Barak “used his artwork to preserve cultural practices and knowledge”, Nikita Vanderbyl, an art historian and Barak scholar, tells The Art Newspaper. “They’re filled with indigenous knowledge.” Barak’s works are amongst the oldest of 103 items in an auction that spans spears, shields and baskets to “Western Desert” masterpieces by the late Mick Namarari and Emily Kame Kngwarreye, as well as contemporary works by Vernon Ah Khee and Richard Bell.

The auction is part of Sotheby’s “marquee month” in New York and is drawn from a variety of sources including the Steve Martin and Anne Stringfield collection, the estate of James Wolfensohn, the former head of the World Bank and The Thomas Vroom collection.

Barak’s Parrying Shield carries a $15,000-$25,000 estimate

When the previously unknown works appeared in Switzerland in 2017, Vanderbyl, knew “pretty strongly” that they would be linked to the De Pury’s.

Jules de Pury acquired the works in 1883 while visiting his cousins at Yeringberg Station, a property still owned by the Australian branch of the De Pury family. When Jules returned to Switzerland, he took them with him.

But Vanderbyl is vexed by the family’s decision to unload Barak’s art at auction—the family has previously donated “quite a number” to the Musée d’Ethnographie Neuchâtel, a museum housed in a building bequeathed by James-Ferdinand de Pury in 1904. “I am just as curious as everyone as to why they have chosen to sell,” she says.

Aunty Joy Murphy Wandin, a descendant of Barak believes the works were entrusted to the De Pury family “in exchange for cultural knowledge and safety of their place on Wurundjeri Woi-wurrung country”. With the forthcoming auction, “Aboriginal cultural lore has been breached”, she says in a statement.

A spokesman for Sotheby’s says: “We have been in open dialogue with the corporation for many weeks now in order to ensure they are able to participate in a fair and open bidding process.
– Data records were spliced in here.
Simulation summary

Within DFT (LDA), cubic CsSrIrH6 (F-43m, cubic) is found to have an average electron effective mass of 0.92 m_e.
Within DFT-r2SCAN, RbLiSe (P-6m2) is found to have an average electron effective mass of 0.31 m_e.
rhombohedral NaBiSe2 (R3m, rhombohedral) was studied in WC, where its average electron effective mass equals 0.16 m_e.
Within SOGGA, tetragonal GaMoO4F (P4/nmm, tetragonal) is found to have an average electron effective mass of 1.38 m_e.
Rb3AlGa2Bi3H3 (R3) was studied in DFT (LDA) (remark: doubtful: the gap is so narrow that the bands may be inverted), where its average electron effective mass equals 0.02 m_e.
Within DFT-PBEsol, monoclinic Zn3HgSSeTe2 (Cm, monoclinic) is found to have an average electron effective mass of 0.06 m_e.
Within DFT-PBEsol, triclinic YLu3S8 (P1, triclinic) is found to have an average electron effective mass of 0.37 m_e.
SrCaNBr (P-3m1) was studied in SG4, where its average electron effective mass equals 0.74 m_e.
monoclinic Al4Si4Te3S (Pm, monoclinic) was studied in r²SCAN+rVV10, where its average electron effective mass equals 0.57 m_e.
Within TPSS, PtSeBr2 (P21/m) is found to have an average electron effective mass of 0.52 m_e.
SnHgS2 (R3m) was studied in TASK (remark: doubtful), where its average electron effective mass equals 0.24 m_e.
tetragonal Mg2CdZnO4 (P-4m2, tetragonal) was studied in revTPSS, where its average electron effective mass equals 0.23 m_e.
Within DFT-r2SCAN, monoclinic Ca2P2O7 (C2/m, monoclinic) is found to have an average electron effective mass of 0.53 m_e.
SrSnP2O8 (C2/m) was studied in HLE17, where its average electron effective mass equals 0.88 m_e.
Within DFT (LDA), trigonal Ca2MgTe3 (P-3m1, trigonal) is found to have an average electron effective mass of 0.38 m_e.
trigonal ZrSn2S2Se4 (P3m1, trigonal) was studied in r²SCAN+rVV10, where its average electron effective mass equals 0.49 m_e.
triclinic Na3LiH4Se4 (P1, triclinic) was studied in optB88-vdW, where its average electron effective mass equals 0.37 m_e.
Within r²SCAN+D4, Ca4NPSe (Cmcm) is found to have an average electron effective mass of 0.39 m_e.
tetragonal TiSiO4 (I-4m2, tetragonal) was studied in PBEsol+U (remark: doubtful), where its average electron effective mass equals 1.25 m_e.
ThSeF2 (Pmmn) was studied in DFT (LDA), where its average electron effective mass equals 2.60 m_e.
Within r²SCAN+D3(BJ), CaBiAlO4 (C2/m) is found to have an average electron effective mass of 0.58 m_e.
rhombohedral Ba6MgZnO8 (R32, rhombohedral) was studied in DFT-r2SCAN, where its average electron effective mass equals 0.61 m_e.
Within DFT-r2SCAN, Pb4Cd2Se5S (C2/m) (remark: doubtful) is found to have an average electron effective mass of 0.17 m_e.
Within SCAN, tetragonal TlNaCdSnS4 (I-4, tetragonal) is found to have an average electron effective mass of 0.55 m_e.
CaMg5Sb4 (P-3m1) was studied in DFT-r2SCAN, where its average electron effective mass equals 0.31 m_e.
Within HISS, ScSbCr2O6 (R3) (remark: not the ground state; doubtful) is found to have an average electron effective mass of 1.39 m_e.
Within optB88-vdW, trigonal Hf2SnS2Se4 (P3m1, trigonal) is found to have an average electron effective mass of 0.49 m_e.
Within PBEsol+D3(BJ), rhombohedral CdGeIn4O8 (R3m, rhombohedral) (remark: doubtful: the gap is so narrow that the bands may be inverted) is found to have an average electron effective mass of 0.84 m_e.
Within DFT (LDA), monoclinic Mg2ZrTiN4 (P2/m, monoclinic) (remark: doubtful) is found to have an average electron effective mass of 0.38 m_e.
Within MS1, CaZrSe2 (P63/mmc) (remark: doubtful: the gap is so narrow that the bands may be inverted) is found to have an average electron effective mass of 0.62 m_e.
orthorhombic Ba2CdS3 (Immm, orthorhombic) was studied in v2-sregTM, where its average electron effective mass equals 0.31 m_e.
triclinic HgGaAlSeTe3 (P1, triclinic) was studied in PBEsol+D3(BJ), where its average electron effective mass equals 0.12 m_e.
## C14H4S12 in #4
r²SCAN+D4 results
directionally averaged hole effective mass (harmonic mean): 1.208 m_e

## C6N6O3 in #4, (001) biaxial strain, ε = +0.75%
PBEsol+D3 results
remark: doubtful
directionally averaged hole effective mass (harmonic mean): 6.088 m_e

## carbonyl sulphide (COS) in #160, (10-10) biaxial strain, ε = +2%
TASK results
remark: doubtful
directionally averaged hole effective mass (harmonic mean): 5.154 m_e

## NbScCaRaO6 in #216
LAK results
remark: doubtful
directionally averaged hole effective mass (harmonic mean): 1.445 m_e

## SnPbMg2Se2Te2 in P3m1
PBEsol results
directionally averaged hole effective mass (harmonic mean): 0.552 m_e
median optical transition energy E_med: 3.565 eV

## ordered YSc0.5Ga0.5N2 in #12
LAK results
directionally averaged hole effective mass (harmonic mean): 0.567 m_e

## C3NH5I, atomically thin sheet, at the lattice parameters of C3NH5Br
HSE06 results
remark: doubtful
directionally averaged hole effective mass (harmonic mean): 2.325 m_e

## silver(I) phosphide (Ag3P) in #221
optB88-vdW results
directionally averaged hole effective mass (harmonic mean): 0.678 m_e
c11: 112.2 GPa
c12: 9.55 GPa
c44: -0.61 GPa

## alpha-germanium(II) selenide, -1.5% strain applied along the [010] axis
rev-vdW-DF2 results
directionally averaged hole effective mass (harmonic mean): 0.357 m_e
elastic strain energy: 0.846 meV/atom
uniaxial tensile stress (negative in compression): -0.744 GPa

## CuAsO4 in #12
MGGAC results
directionally averaged hole effective mass (harmonic mean): 3.705 m_e

## C6H2B2Br2Se4 in #2, at the lattice parameters of C6H2B2Cl2Se4
rev-vdW-DF2 results
remark: doubtful
directionally averaged hole effective mass (harmonic mean): 2.672 m_e

## Al2SeSCl2 in #6, +2.4% strain applied along the [010] axis
PBEsol+D3(BJ) results
directionally averaged hole effective mass (harmonic mean): 1.167 m_e
median optical transition energy E_med: 7.017 eV
elastic strain energy: 2.589 meV/atom
uniaxial tensile stress (negative in compression): 1.627 GPa

## RbLiPbF6 (rubidium lithium lead fluoride) in #149, at the lattice parameters of RbLiGeF6
HSE06 results
remark: doubtful
directionally averaged hole effective mass (harmonic mean): 4.541 m_e

## C14H24Sn2 in #12
LDA results
remark: doubtful
directionally averaged hole effective mass (harmonic mean): 2.215 m_e

## ZnMg5S2Te4 in #8
r²SCAN results
directionally averaged hole effective mass (harmonic mean): 0.467 m_e

## KNaZnO2 (potassium sodium zinc oxide) in #12
r²SCAN results
remark: doubtful
directionally averaged hole effective mass (harmonic mean): 1.161 m_e

## YRhH6 in R-3m
TASK results
directionally averaged hole effective mass (harmonic mean): 0.277 m_e

## In2WO6 (indium tungsten oxide) in #12, at the lattice parameters of Bi2WO6
PBEsol results
remark: doubtful
directionally averaged hole effective mass (harmonic mean): 2.814 m_e

## KBrF2 in #166
PBEsol results
directionally averaged hole effective mass (harmonic mean): 2.161 m_e
c11: 23.68 GPa
c12: 12.24 GPa
c13: 15.93 GPa
c33: 33.94 GPa

## HP1-SiS2 in P21/c, +3.6% shear strain between [010] and [100]
TASK results
directionally averaged hole effective mass (harmonic mean): 1.932 m_e

## HgB2C8N8 in #164, at p = 1 GPa
rev-vdW-DF2 results
remark: doubtful
directionally averaged hole effective mass (harmonic mean): 3.876 m_e

## HgI in I4/mmm, at 1 GPa
LDA results
directionally averaged hole effective mass (harmonic mean): 0.423 m_e

## ZrS2I2 in P-1
r²SCAN+D3(BJ) results
directionally averaged hole effective mass (harmonic mean): 1.488 m_e

## CaIn2Te4 (calcium indium telluride) in #97
r²SCAN results
directionally averaged hole effective mass (harmonic mean): 0.498 m_e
Simulation summary

Crystal & Symmetry & System & Theory & Remark & Result & expt. \\
\hline
calcium tin telluride Ca2SnTe3 & P-3m1 & - & r2SCAN+rVV10 & - & bulk modulus K 43 GPa & - \\
LaSe2 & P21/c & - & r2SCAN+rVV10 & - & volume 26.0 Å³ per atom & - \\
praseodymium erbium sulfide PrErS3 & P21/m & - & DFT (r2SCAN) & 4f levels left out & calculated energy gap 0.95 eV & - \\
SnRh3Ni9Sb8Te7 & P3m1 & - & DFT (r2SCAN) & - & volume 20.9 Å³ per atom & - \\
strontium molybdenum oxide Sr3MoO6 & R-3 & (12-32) face & DFT (r2SCAN) & - & surface energy σ 0.88 J m-2 & - \\
strontium calcium chromium oxide Sr2Ca3Cr2O7 & Immm & - & DFT (r2SCAN) & - & modulus of rigidity 74 GPa; Young's modulus E 182 GPa & - \\
monocalcium aluminate (CaAl2O4) & Pnma & - & hybrid DFT (HSE06) & - & calculated energy gap 5.97 eV & - \\
Ti-Ta-Mo compound TiTaMo4 & P4/mmm & (001) face & DFT (r2SCAN) & - & surface energy σ 2.86 J m-2 & - \\
lead tin oxide PbSn3O8 & C2/c & - & r2SCAN+rVV10 & - & net magnetization 0.00 μB/atom & - \\
thallium indium aluminum sulfide Tl4In3AlS8 & P63/mmc & - & r2SCAN+rVV10 & - & volume 22.9 Å³ per atom & - \\
Ni-Pb-Bi compound NiPbBi2 & Pnma & - & DFT (r2SCAN) & - & volume 27.1 Å³ per atom & - \\
KBa2AlO4 & Pnma & - & r2SCAN, with faces that a learned potential relaxed and DFT didn't & - & formation energy of a 5 nm nanoparticle from MLIP-relaxed slabs (no DFT relaxation) -2.701 eV per atom & - \\
lanthanum(III) tungstate (La2W3O12) & C2/c & - & DD-r2SCANH with spin-orbit coupling & - & calculated energy gap 6.54 eV & - \\
nickel oxide Ni7O8 & Fm-3m & - & hybrid DFT (HSE06) & - & calculated smallest valence-to-conduction band separation at the same k-point 3.00 eV; crystal density 6.29 g cm⁻³; ΔE vs. competing phases 15 meV/atom & - \\
Ni4GeAs(001) slab & Pnma & no spin & DFT (r2SCAN) & - & WF 4.86 eV & - \\
Ti-Al-Bi compound Ti3Al2Bi & P4/nmm & - & DFT (r2SCAN) & - & calculated energy gap 0.00 eV & - \\
lead tin telluride Pb3SnTe4 & Pmm2 & (111) face & r2SCAN+rVV10 & - & surface energy σ 0.37 J m-2 & - \\
CuRh2O4 & I41/amd & - & r2SCAN+U & - & modulus of rigidity 52 GPa; Young's modulus E 141 GPa & - \\
zirconium tin carbide Zr7Sn2C6 & P-3m1 & - & DFT (r2SCAN) & - & E_form -0.88 eV per atom & - \\
calcium zinc antimonide CaZn2Sb2 & P-3m1 & (10-11) face & DFT (r2SCAN) & - & surface energy σ 0.35 J m-2 & - \\
molybdenum selenide Mo6Se7 & R3 & (10-11) face & DFT (r2SCAN) & - & adsorption energy of NH2 calculated with the r²SCAN functional -1.46 eV & - \\
vanadium pentoxide (V2O5) & P-3m1 & - & DFT (r2SCAN) & - & volume 19.2 Å³ per atom & V2O5 (Pmmn): volume = 12.91 Å³/atom (diffraction) \\
VRb2CsSe3S(001) slab & Pnma & slab: large & the study of adsorption in HSE06+D4 (starting from r2SCAN+rVV10's structures) & - & HSE06-D4 Ead of H -0.13 eV & - \\
MgCoCrO4 & Imma & (110) surface & DFT (r2SCAN) & - & H2O adsorption energy at a metal or metalloid cation site -0.87 eV; CO adsorption energy at a metal or metalloid cation site -1.05 eV; relative energy of adsorption ΔEad(CO) − ΔEad(H2O) at a surface metal or metalloid ion -0.19 eV & - \\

SnGe2SeTe2 (P3m1), (11-20) surface, 8.3 Å film | rSCAN | calculated smallest direct gap 0.806 eV
MoPt2 (Immm), (001) surface, 16.5 Å film | DFT-PBEsol | γ_surf 2.70 J/m²
ZrTi2SnTe8 (P2/m) | PBE+D3(BJ) | average spacing between neighboring layers 6.378 angstrom
ZnSiN2 (P3m1, #156), (11-20) slab, 4.6 Å film | DFT-PBE (remark: doubtful: it includes the strain energy of another functional's geometry) | γ_surf 1.23 J/m²
WTiGe2 (Pmm2) | DFT-r2SCAN | unit-cell parameter a 3.129 angstrom | b-axis lattice constant 4.078 angstrom | unit-cell edge length c 4.910 angstrom
ordered Ge0.25Si0.75O2 (Cmmm, #65), neutral vacant silicon site (site 2 of 2), 24-atom cell | DFT-r2SCAN | total spin magnetic moment of the cell 3.969 μ_B | max. atomic spin moment m_s 0.576 μ_B
Sc2O3 (C2/m, #12), (1 0 0) slab, 5.6 Å film | PW91 (remark: doubtful: it includes the strain energy of another functional's geometry) | γ_surf 0.86 J/m²
Zr4NiPd3Sn4 (P-43m, #215) | PET-OMat-S (machine-learned potential) | B_0 117 GPa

Calculated properties

crystal  case  functional  remark  result
Al₂O₃ film on the As-terminated GaAs(001) substrate  Al atom (bonded to 3 O at 1.80 to 1.82 Å and 1 As at 2.41 Å; 0.9 Å into the amorphous Al2O3 from the interface) in a stack  PBEsol ΔSCF on HSE06 geometries  atoms' shifts narrowly missed their lab check; one small model of the interface; the frozen core made Al's shifts 12% off in test molecules  core-level Al 2p binding-energy shift (relative to the mean line inside the amorphous Al2O3) -0.88 eV; initial-state part of the Al 2p shift (relative to the mean line inside the amorphous Al2O3) -0.07 eV; final-state (screening) part of the Al 2p shift (relative to the mean line inside the amorphous Al2O3) -0.81 eV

Barak himself was an early pioneer in creating a market for his work, which he gifted to friends and sold to visitors of his community, and was a noted champion and advocate for his culture to the widest possible audience. As a leader, diplomat, and advocate for his people, Barak forged many close relationships beyond his immediate community, and these works embody that spirit of cultural dialogue and the preservation of their cultural history.”

Nonetheless, the scarcity of Barak’s art has increased its value at auction and further distanced it from his descendants. In 2016, the Wurundjeri Corporation ran a similar campaign when another previously unknown painting resurfaced at Bonhams auctions in Sydney. At the time they raised $38,000, well short of the $362,000 sale price. The result was made worse when the private collector refused the community access to view the work in person. They hold out hope this time things will be different.